Have you ever wondered what makes up a website? Most websites use language called HTML, which stands for HyperText Markup Language. If the website only uses HTML, it will be bland, colorless, and all one size. There would be no bold, no italics, and nor borders. There would not be underline or any other of those fancy things we like to use when we type. If CSS (Cascade Style Sheets) is used for a website, it will become more interesting. Many people debate whether to use CSS, so here is the information you need to know.

One feature CSS uses that does not appear in HTML is the use of color. There are three ways that color can be given to something. One of these ways is to just give the color name, such as red, green, and blue. The downside to this, however, is it will not appear the same in every browser. Each browser has a different idea of what, for example, red is. The other two ways to color something are far more efficient, but a little more complicated. They include using hexadecimal values, which are 0-1-2-3-4-5-6-7-8-9 and from A to F. Six of these values combined with a pound symbol in fromt (#) are needed in order to make a hexadecimal color. An example would be #FFFFFF, which makes white. #000000 would make black. The final way is to use an RGB value, which is a red-green-blue value. Each value can have a number ranging from zero to 255, which will determine how much of the color it puts in. (255,0,0) would form pure red, the brightest red. (0,255,0) would form a bright green, while (0,0,255) would form a pure blue. As you could have guessed, (0,0,0) would form black and (255,255,255) would form white. HTML, on the other hand, cannot take any of these inputs. The only way to use CSS in HTML without creating a whole new CSS stylesheet to link to the main HTML code is to use a style tag in the head section. This is a very unconventional method, however, so try to avoid using it at all costs. As you can see, colors are of the many benefits that CSS provides over HTML.

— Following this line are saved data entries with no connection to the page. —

N -0.002 -3.935 -5.882
Ga -1.856 -10.268 -5.464
Ga -9.819 -7.807 -5.463
Ga -7.972 -4.604 -5.46
Ga -6.513 -13.144 -5.315
Ga -8.133 -10.469 -5.316
Ga -5.004 -10.406 -5.316
In -6.54 -7.567 -5.312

The second benefit that CSS provides is the ability to modify text. Using the text-align command in a stylesheet, any text that has been put into the HTML code that the stylesheet is linked to will become either aligned to the center, the left or aligned to the right. For example, the whole first heading that might read "Benefits of CSS" could be centered perfectly over the rest of the text, which is aligned to the left or the right. Another text modification feature provided by CSS is the ability to change the font style. If someone wishes to change the font from Arial to Comic Sans MS, they can using the font-family command. The person who changes the font, however, needs to be sure to put AT LEAST two back up fonts just in case the browser they are using doesn't support the style they choose. If none of the choices are supported by the brower being used, it will just switch to the browser's default font, which I believe in many cases is Arial. The final text modification command being discussed here is the text-style command. While it may seem similar to the font-family command, it is completely different. One of the options for the text style is small-caps, which allows the user to change lower case text into all upper case text, but it will be the same size as the lower case text. Large text, on the other hand, is basically the same thing except it makes it all upper case without it being the same size as lower case. Essentially, it is like putting the caps lock key on while you type without needing to.

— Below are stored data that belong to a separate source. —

Mo in place of one O atom (Mo13O47Zn12, charge +4), loosely relaxed in r2SCAN:
72
Lattice="-5.1471 -8.2396 -0.0003 -4.1528 1.6767 -9.1001 8.7619 -8.0463 -0.0199" pbc="T T T"
O 0.597 -10.32 -8.621
O -2.014 -2.009 -8.573
O -7.045 -7.442 -8.54
O -0.168 -4.137 -8.549
O -0.038 -7.587 -8.365
Zn 1.81 -4.001 -8.342
Zn -4.751 -3.931 -8.307
O -0.964 -12.598 -7.899
O -2.974 -4.579 -7.758
O -6.792 -4.757 -7.71
Mo -1.542 -3.446 -7.729
Mo 0.52 -11.679 -7.579
Mo -6.566 -6.666 -7.118
O 1.756 -5.721 -7.148
Mo 0.373 -6.858 -6.871
O -3.17 -10.933 -6.844
O -4.87 -6.568 -6.84
O -2.642 -8.114 -6.651
Zn 3.606 -5.779 -6.746
O -4.872 -2.586 -6.746
Zn -2.975 -6.172 -6.515
O 3.78 -7.681 -6.263
O -0.994 -5.854 -6.23
O -1.142 -3.06 -6.03
O 0.605 -11.227 -5.872
O -1.818 0.16 -5.888
Mo -2.94 -9.585 -5.749
O 0.781 -8.117 -5.737
Mo 3.888 -9.435 -5.489
Mo 5.355 -7.332 -5.094
O -1.53 -9.864 -4.758
O 4.142 -5.365 -4.83
O -3.185 -5.108 -4.755
Zn -1.165 -1.664 -4.68
O -4.363 -9.344 -4.625
O 2.69 -13.146 -4.535
Zn 0.417 -9.659 -4.49
Zn -0.99 -4.867 -4.497
O -3.251 -1.267 -4.496
Zn 0.824 -12.734 -4.401
O 1.156 -4.925 -4.382
O 2.632 -9.551 -4.263
Mo -4.536 -5.127 -3.578
Mo 2.668 -5.117 -3.558
O 5.723 -6.68 -3.351
O -1.162 -3.33 -3.29
O -1.206 -6.375 -3.18
O 0.534 -11.336 -3.135
O -1.176 -0.64 -2.86
Zn -4.296 -8.568 -2.745
O 0.477 -8.644 -2.702
O -4.458 -6.624 -2.672
O 2.582 -6.593 -2.641
O 4.344 -11.826 -2.483
O 2.859 -3.804 -2.452
Zn 2.474 -8.517 -2.386
O -2.424 -8.783 -2.157
Mo 6.081 -8.043 -2.051
Mo -0.98 -7.72 -2.116
O 4.417 -8.672 -1.974
Mo -0.95 -2.853 -1.583
Mo 0.831 -11.102 -1.369
O 0.606 -2.004 -1.431
O 2.302 -10.082 -1.155
O 6.37 -9.955 -1.026
Zn -2.576 -10.608 -0.948
Zn 4.306 -10.536 -0.882
O 1.222 -12.638 -0.685
O 6.494 -7.119 -0.688
O -0.597 -10.445 -0.605
O -0.867 -4.278 -0.612
O -0.728 -7.127 -0.503

Mo in place of one O atom (Mo13O47Zn12, charge -2), loosely relaxed in r2SCAN:
72
Lattice="-5.1471 -8.2396 -0.0003 -4.1528 1.6767 -9.1001 8.7619 -8.0463 -0.0199" pbc="T T T"
O -7.074 -4.181 -8.59
O -0.029 -9.952 -8.458
O -7.149 -7.579 -8.393
O -0.034 -7.233 -8.444
O -1.819 -2.15 -8.353
O -0.05 -4.308 -8.308
Zn 1.977 -4.018 -8.343
Zn -5.033 -4.244 -8.171
O -1.111 -12.499 -7.826
Mo 0.368 -11.486 -7.76
O -2.939 -4.661 -7.778
Mo -1.478 -3.624 -7.535
O -3.325 -10.717 -7.029
Mo 0.399 -6.664 -6.873
O 1.888 -5.643 -6.918
O -4.669 -2.657 -6.905
Mo -6.438 -7.326 -6.785
O -5.353 -5.744 -6.757
O 3.848 -7.704 -6.554
O -2.921 -7.85 -6.511
Zn -3.424 -6.024 -6.429
O -5.427 -8.783 -6.272
Zn 3.863 -5.612 -6.315
O -1.025 -5.809 -6.163
O 0.908 -11.231 -6.064
O 0.735 -8.053 -5.883
Mo -3.087 -9.476 -5.814
Mo 4.036 -9.393 -5.754
O -1.218 -3.221 -5.803
Mo 5.584 -7.349 -5.377
O -1.464 -9.723 -5.181
Zn 0.9 -13.022 -4.924
Zn 0.503 -9.744 -4.742
O 3.373 -4.456 -4.725
Zn -1.104 -1.535 -4.734
O -3.183 -1.334 -4.66
O -3.291 -5.116 -4.634
O 2.697 -9.464 -4.526
Zn -1.215 -4.89 -4.382
O -4.077 -9.739 -4.313
O 2.696 -12.877 -3.976
O 0.725 -4.885 -3.931
O 6.098 -6.958 -3.473
O 0.47 -11.45 -3.371
Mo 2.373 -4.918 -3.356
Mo -4.502 -5.167 -3.282
O -1.378 -6.538 -3.155
O -1.399 -3.443 -3.071
O 0.508 -8.689 -2.957
O 2.736 -6.591 -2.866
Zn 2.628 -8.519 -2.77
O -1.102 -0.891 -2.813
Zn -4.294 -8.745 -2.588
O -4.489 -6.785 -2.568
Mo -0.931 -7.882 -2.162
O 4.603 -11.999 -2.091
O -2.398 -8.894 -2.095
O 4.473 -8.77 -2.106
Mo 6.169 -8.07 -2.074
O 2.677 -3.809 -2.029
Mo 0.822 -11.123 -1.646
O 2.317 -10.13 -1.476
Mo -1.005 -2.921 -1.436
O 0.587 -2.112 -1.29
O 1.129 -12.617 -0.82
O -0.518 -10.319 -0.835
Zn 4.286 -10.338 -0.847
O 6.391 -9.962 -0.798
Zn -2.585 -10.59 -0.659
O 6.491 -7.062 -0.702
O -0.515 -7.258 -0.601
O -0.846 -4.369 -0.504

Mo in place of one O atom (Mo13O47Zn12, charge -4), loosely relaxed in r2SCAN:
72
Lattice="-5.1471 -8.2396 -0.0003 -4.1528 1.6767 -9.1001 8.7619 -8.0463 -0.0199" pbc="T T T"
O -0.101 -7.206 -8.659
O 0.038 -10.088 -8.383
O -7.111 -7.435 -8.438
Zn -4.867 -4.362 -8.378
O -6.868 -4.206 -8.351
O -1.837 -2.16 -8.393
Zn -2.988 -12.124 -8.332
O 0.03 -4.312 -8.317
O -0.955 -12.703 -7.922
O -2.916 -4.708 -7.871
Mo 0.446 -11.605 -7.616
Mo -1.453 -3.665 -7.597
O 1.997 -5.761 -7.209
Mo 0.402 -6.569 -7.132
Mo -6.571 -6.87 -6.893
O -4.99 -6.003 -6.948
O -3.082 -11.085 -6.693
O 4.118 -7.905 -6.679
O -5.017 -2.741 -6.715
Zn 3.884 -5.974 -6.612
Zn -3.059 -6.287 -6.43
O 0.875 -13.872 -6.271
O -1.041 -5.753 -6.319
O 0.78 -7.977 -6.158
O -2.693 -8.111 -6.125
O 0.696 -11.21 -5.893
O -1.239 -3.216 -5.876
O -6.373 -8.23 -5.837
Mo 3.986 -9.396 -5.702
Mo -3.009 -9.795 -5.426
Zn -0.125 -9.288 -5.074
O 3.847 -5.077 -4.882
O -3.279 -1.576 -4.783
O -3.204 -5.198 -4.689
Zn -1.306 -1.66 -4.644
Zn 0.717 -12.825 -4.486
O 2.717 -9.194 -4.48
O 0.972 -4.817 -4.49
Zn -1.024 -4.913 -4.436
O -4.546 -9.672 -4.316
O 2.756 -12.807 -4.153
Mo 2.507 -4.871 -3.618
Mo -1.708 -10.449 -3.538
O -1.082 -6.649 -3.467
O 5.863 -6.368 -3.468
Mo -4.469 -5.188 -3.408
O 0.181 -11.509 -3.096
O -1.249 -3.445 -3.093
O -1.382 -0.69 -2.775
O -4.562 -6.795 -2.658
Zn -4.445 -8.747 -2.588
Zn 2.655 -8.365 -2.622
O 2.799 -6.371 -2.611
Mo -0.898 -8.037 -2.391
O 0.785 -8.771 -2.253
Mo 6.037 -7.646 -2.295
O 2.406 -3.555 -2.267
O 4.71 -12.063 -2.211
O -2.532 -9.103 -2.177
O 4.571 -8.644 -2.188
Mo 0.825 -10.923 -1.464
O 2.545 -10.227 -1.512
Mo -0.972 -3.039 -1.368
O 0.402 -1.92 -1.133
Zn 4.34 -10.504 -0.829
O 6.438 -6.971 -0.756
O 1.266 -12.454 -0.665
O -0.979 -7.407 -0.72
Zn -2.612 -10.594 -0.62
O 6.353 -10.421 -0.621
O -0.508 -4.506 -0.557
O -0.56 -10.427 -0.43

Mo in place of one O atom (Mo13O47Zn12, charge +3, atomic moments summing to 0.8 μB), loosely relaxed in r2SCAN:
72
Lattice="-5.1471 -8.2396 -0.0003 -4.1528 1.6767 -9.1001 8.7619 -8.0463 -0.0199" pbc="T T T"
O 0.454 -10.29 -8.569
O -0.14 -4.189 -8.557
O -7.215 -7.392 -8.526
O -1.914 -1.979 -8.477
O -0.04 -7.525 -8.432
Zn -4.834 -4.057 -8.281
Zn 1.861 -4.014 -8.34
O -6.807 -4.67 -7.983
O -0.98 -12.661 -7.827
O -2.958 -4.555 -7.791
Mo -1.501 -3.481 -7.723
Mo 0.514 -11.712 -7.605
Mo -6.665 -6.671 -7.074
O 1.761 -5.716 -7.125
Mo 0.378 -6.866 -6.902
O -3.154 -10.951 -6.838
O -4.952 -2.559 -6.839
O -2.901 -8.095 -6.723
O -5.011 -6.153 -6.722
Zn -3.085 -6.146 -6.515
Zn 3.583 -5.742 -6.527
O 3.979 -7.646 -6.253
O -1.048 -5.999 -6.212
O -1.065 -3.224 -6
O 0.699 -11.308 -5.878
O 0.875 -8.168 -5.858
O -1.514 -0.042 -5.934
Mo -2.94 -9.572 -5.782
Mo 3.888 -9.454 -5.553
Mo 5.628 -7.565 -5.147
O -1.437 -9.695 -4.91
O -3.21 -5.081 -4.732
O 3.932 -5.07 -4.707
Zn -1.055 -1.755 -4.719
O -3.18 -1.504 -4.692
Zn 0.505 -9.713 -4.567
O -4.27 -9.469 -4.537
Zn -1.056 -4.885 -4.508
Zn 0.75 -12.808 -4.409
O 2.673 -13.039 -4.261
O 2.67 -9.541 -4.28
O 1.022 -4.906 -4.304
O 5.739 -6.746 -3.501
Mo -4.498 -5.111 -3.476
Mo 2.534 -5.022 -3.453
O -1.176 -3.339 -3.251
O -1.255 -6.41 -3.202
O 0.493 -11.357 -3.138
O -1.176 -0.62 -2.924
O 0.498 -8.659 -2.809
Zn -4.282 -8.587 -2.716
O -4.415 -6.645 -2.621
O 2.55 -6.54 -2.573
O 4.489 -11.832 -2.365
Zn 2.482 -8.467 -2.439
O 2.702 -3.712 -2.329
O -2.41 -8.824 -2.157
Mo -0.959 -7.765 -2.171
O 4.438 -8.641 -2.073
Mo 6.11 -8.069 -2.054
Mo -0.97 -2.879 -1.548
Mo 0.827 -11.067 -1.394
O 0.555 -2.001 -1.395
O 2.314 -10.055 -1.225
O 6.369 -9.902 -1.018
Zn 4.28 -10.53 -0.854
Zn -2.592 -10.52 -0.832
O 1.204 -12.584 -0.655
O 6.494 -7.056 -0.746
O -0.575 -10.363 -0.625
O -0.62 -7.178 -0.582
O -0.887 -4.304 -0.587

Mo in place of one O atom (Mo13O47Zn12, charge +1, atomic moments summing to 0.9 μB), loosely relaxed in r2SCAN:
72
Lattice="-5.1471 -8.2396 -0.0003 -4.1528 1.6767 -9.1001 8.7619 -8.0463 -0.0199" pbc="T T T"
O 0.336 -10.248 -8.581
O -7.28 -7.354 -8.546
O -0.029 -7.479 -8.382
O -0.063 -4.203 -8.449
O -1.837 -1.99 -8.449
Zn 1.959 -4.042 -8.329
O -6.857 -4.585 -8.208
Zn -4.826 -4.135 -8.234
O -1.09 -12.577 -7.851
O -2.89 -4.574 -7.827
Mo 0.472 -11.696 -7.666
Mo -1.456 -3.489 -7.673
Mo -6.74 -6.515 -7.142
O 1.85 -5.728 -7.045
O -3.221 -10.855 -6.885
Mo 0.401 -6.797 -6.858
O -5.092 -5.842 -6.751
O -4.722 -2.61 -6.785
O -2.995 -8.01 -6.649
Zn -3.169 -6.083 -6.483
Zn 3.765 -5.745 -6.5
O 3.994 -7.711 -6.371
O -1.048 -5.927 -6.212
O 0.766 -11.271 -5.964
O -6.575 -8.187 -6.015
O -1.108 -3.175 -5.941
Mo -2.971 -9.532 -5.773
O 0.815 -8.11 -5.799
Mo 4.013 -9.459 -5.533
Mo 5.681 -7.478 -5.348
O -1.428 -9.691 -4.974
Zn 0.775 -13.015 -4.661
O -3.199 -5.094 -4.689
O 3.759 -4.953 -4.669
Zn -1.087 -1.693 -4.671
Zn 0.545 -9.772 -4.622
O -4.257 -9.502 -4.49
Zn -1.106 -4.889 -4.464
O -3.143 -1.441 -4.543
O 2.68 -9.501 -4.345
O 0.917 -4.902 -4.263
O 2.713 -13.004 -4.1
O 5.647 -6.851 -3.488
Mo -4.456 -5.128 -3.383
Mo 2.439 -5.028 -3.417
O 0.513 -11.499 -3.266
O -1.242 -6.482 -3.203
O -1.202 -3.362 -3.19
O 0.501 -8.753 -2.853
O -1.144 -0.643 -2.886
Zn -4.306 -8.611 -2.641
O 2.489 -6.582 -2.58
Zn 2.529 -8.515 -2.532
O -4.375 -6.669 -2.531
O 4.584 -11.865 -2.275
O 2.618 -3.74 -2.261
O -2.414 -8.854 -2.155
Mo -0.93 -7.843 -2.182
Mo 6.077 -8.052 -2.12
O 4.417 -8.753 -2.019
Mo 0.811 -11.142 -1.527
Mo -0.976 -2.902 -1.487
O 2.294 -10.141 -1.311
O 0.557 -2.018 -1.341
O 6.394 -9.938 -0.944
Zn -2.6 -10.522 -0.79
Zn 4.294 -10.453 -0.847
O -0.579 -10.392 -0.756
O 6.42 -7.075 -0.761
O 1.16 -12.628 -0.716
O -0.55 -7.247 -0.605
O -0.861 -4.34 -0.529

Mo in place of one O atom (Mo13O47Zn12, charge +5, atomic moments summing to 0.9 μB), loosely relaxed in r2SCAN:
72
Lattice="-5.1471 -8.2396 -0.0003 -4.1528 1.6767 -9.1001 8.7619 -8.0463 -0.0199" pbc="T T T"
O 0.606 -10.364 -8.689
O -0.222 -4.123 -8.565
O -2.049 -1.962 -8.53
O -0.032 -7.589 -8.419
O -7.039 -7.441 -8.407
Zn 1.737 -3.994 -8.353
Zn -4.781 -3.982 -8.334
O -0.893 -12.659 -7.88
O -6.734 -4.762 -7.694
O -3.008 -4.537 -7.711
Mo -1.571 -3.414 -7.718
Mo 0.557 -11.695 -7.606
O 1.744 -5.749 -7.158
Mo -6.491 -6.64 -7.026
Mo 0.379 -6.906 -6.901
O -4.781 -6.603 -6.911
O -3.165 -10.978 -6.844
O -5.129 -2.605 -6.763
O -2.582 -8.155 -6.649
Zn 3.544 -5.693 -6.641
Zn -2.912 -6.197 -6.528
O -0.96 -5.896 -6.219
O 3.818 -7.648 -6.129
O -1.137 -3.065 -6.016
O 0.614 -11.197 -5.909
Mo -2.929 -9.621 -5.756
O 0.841 -8.194 -5.811
O -6.861 -7.976 -5.715
Mo 3.765 -9.443 -5.557
Mo 5.41 -7.206 -4.998
O 4.178 -5.318 -4.78
O -3.161 -5.119 -4.771
O -3.352 -1.28 -4.766
O 2.715 -13.192 -4.669
O -1.545 -9.928 -4.739
Zn -1.144 -1.64 -4.711
O -4.349 -9.349 -4.636
Zn 0.897 -12.635 -4.459
Zn 0.377 -9.653 -4.496
Zn -0.959 -4.866 -4.498
O 1.184 -4.902 -4.351
O 2.608 -9.654 -4.283
Mo -4.536 -5.141 -3.635
Mo 2.684 -5.081 -3.502
O 5.757 -6.671 -3.29
O -1.154 -3.326 -3.284
O -1.222 -6.376 -3.184
O 0.523 -11.332 -3.137
O -1.224 -0.631 -2.909
Zn -4.295 -8.569 -2.77
O 0.484 -8.632 -2.742
O -4.476 -6.629 -2.719
O 4.302 -11.827 -2.553
O 2.599 -6.573 -2.61
O 2.837 -3.782 -2.38
Zn 2.446 -8.479 -2.322
O -2.435 -8.787 -2.134
O 4.416 -8.658 -2.061
Mo -0.983 -7.728 -2.134
Mo 6.097 -8.107 -1.955
Mo -0.942 -2.865 -1.581
Mo 0.819 -11.101 -1.369
O 0.581 -1.973 -1.422
O 2.299 -10.081 -1.168
O 6.356 -9.957 -1.028
Zn 4.258 -10.598 -0.906
Zn -2.59 -10.55 -0.895
O 1.205 -12.635 -0.681
O -0.597 -10.427 -0.605
O 6.497 -7.119 -0.633
O -0.837 -4.28 -0.604
O -0.696 -7.151 -0.527

Mo in place of one O atom (Mo13O47Zn12, charge -1, atomic moments summing to 0.9 μB), loosely relaxed in r2SCAN:
72
Lattice="-5.1471 -8.2396 -0.0003 -4.1528 1.6767 -9.1001 8.7619 -8.0463 -0.0199" pbc="T T T"
O -7.048 -4.215 -8.558
O 0.009 -9.974 -8.462
O -0.034 -7.245 -8.455
O -7.124 -7.52 -8.425
O -0.056 -4.27 -8.346
Zn 1.979 -4.017 -8.341
O -1.821 -2.092 -8.33
Zn -4.999 -4.236 -8.202
O -1.108 -12.511 -7.834
Mo 0.382 -11.508 -7.756
O -2.935 -4.631 -7.796
Mo -1.473 -3.591 -7.559
O -3.321 -10.727 -6.999
Mo 0.395 -6.684 -6.882
O 1.868 -5.639 -6.935
O -4.664 -2.636 -6.897
Mo -6.397 -7.309 -6.848
O -5.289 -5.784 -6.79
O -2.942 -7.883 -6.475
O 3.845 -7.681 -6.472
Zn -3.336 -6.022 -6.438
Zn 3.808 -5.573 -6.294
O -5.497 -8.739 -6.23
O -1.04 -5.833 -6.181
O 0.9 -11.245 -6.052
O 0.749 -8.071 -5.893
Mo -3.053 -9.505 -5.774
O -1.188 -3.237 -5.819
Mo 4.049 -9.417 -5.712
Mo 5.549 -7.334 -5.39
O -1.443 -9.745 -5.134
Zn 0.851 -12.998 -4.89
Zn 0.526 -9.75 -4.737
O 3.366 -4.432 -4.705
Zn -1.069 -1.635 -4.677
O -3.126 -1.297 -4.663
O -3.282 -5.098 -4.649
O 2.719 -9.493 -4.491
Zn -1.213 -4.902 -4.388
O -4.104 -9.739 -4.305
O 2.693 -12.915 -4.035
O 0.716 -4.904 -3.931
O 6.027 -6.906 -3.487
O 0.483 -11.465 -3.353
Mo 2.361 -4.937 -3.35
Mo -4.508 -5.16 -3.311
O -1.392 -6.553 -3.176
O -1.378 -3.421 -3.084
O 0.505 -8.7 -2.959
O 2.742 -6.612 -2.892
O -1.114 -0.839 -2.809
Zn 2.586 -8.525 -2.732
Zn -4.292 -8.721 -2.575
O -4.478 -6.769 -2.579
Mo -0.937 -7.887 -2.177
O 4.57 -11.972 -2.132
O -2.397 -8.913 -2.096
O 4.467 -8.763 -2.115
Mo 6.134 -8.057 -2.109
O 2.651 -3.85 -2.005
Mo 0.825 -11.134 -1.625
O 2.31 -10.121 -1.453
Mo -1.01 -2.91 -1.435
O 0.572 -2.083 -1.279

A third benefit of CSS is the ability to surround the text with borders of varying styles using the border command. The border command allows people to not only choose the style of border, but also the width of the border on every side and the color of the border. There are multiple styles for the border, as mentioned above. Here are a couple of them: dotted and solid. A dotted border is basically what one would expect. Instead of being a solid line surrounding your text, it's a dotted line. No surprise there. Also as the name suggests, solid is a solid line. Determining the width of each side of the border is a totally different matter, however. One can put in anywhere from one to four values, preferably measured in pixels, in order to determine how large the border will be. However, the number of parameters determine what each number controls the size of. If you put in one parameter, it determines the width for every side of the rectangular border. If you put in two parameters, the first parameter determines the width of the top and the bottom sides, while the second parameter determines the width of the left and right sides. If one decides to put three parameters, it gets a little tricky. The first parameter determines the width of the top. The second parameter determines the width of the bottom and the third parameter determines the width of the sides. If four parameters are put in, the first parameter determines the top, the second determines the right, the third determines the bottom, and the fourth determines the left.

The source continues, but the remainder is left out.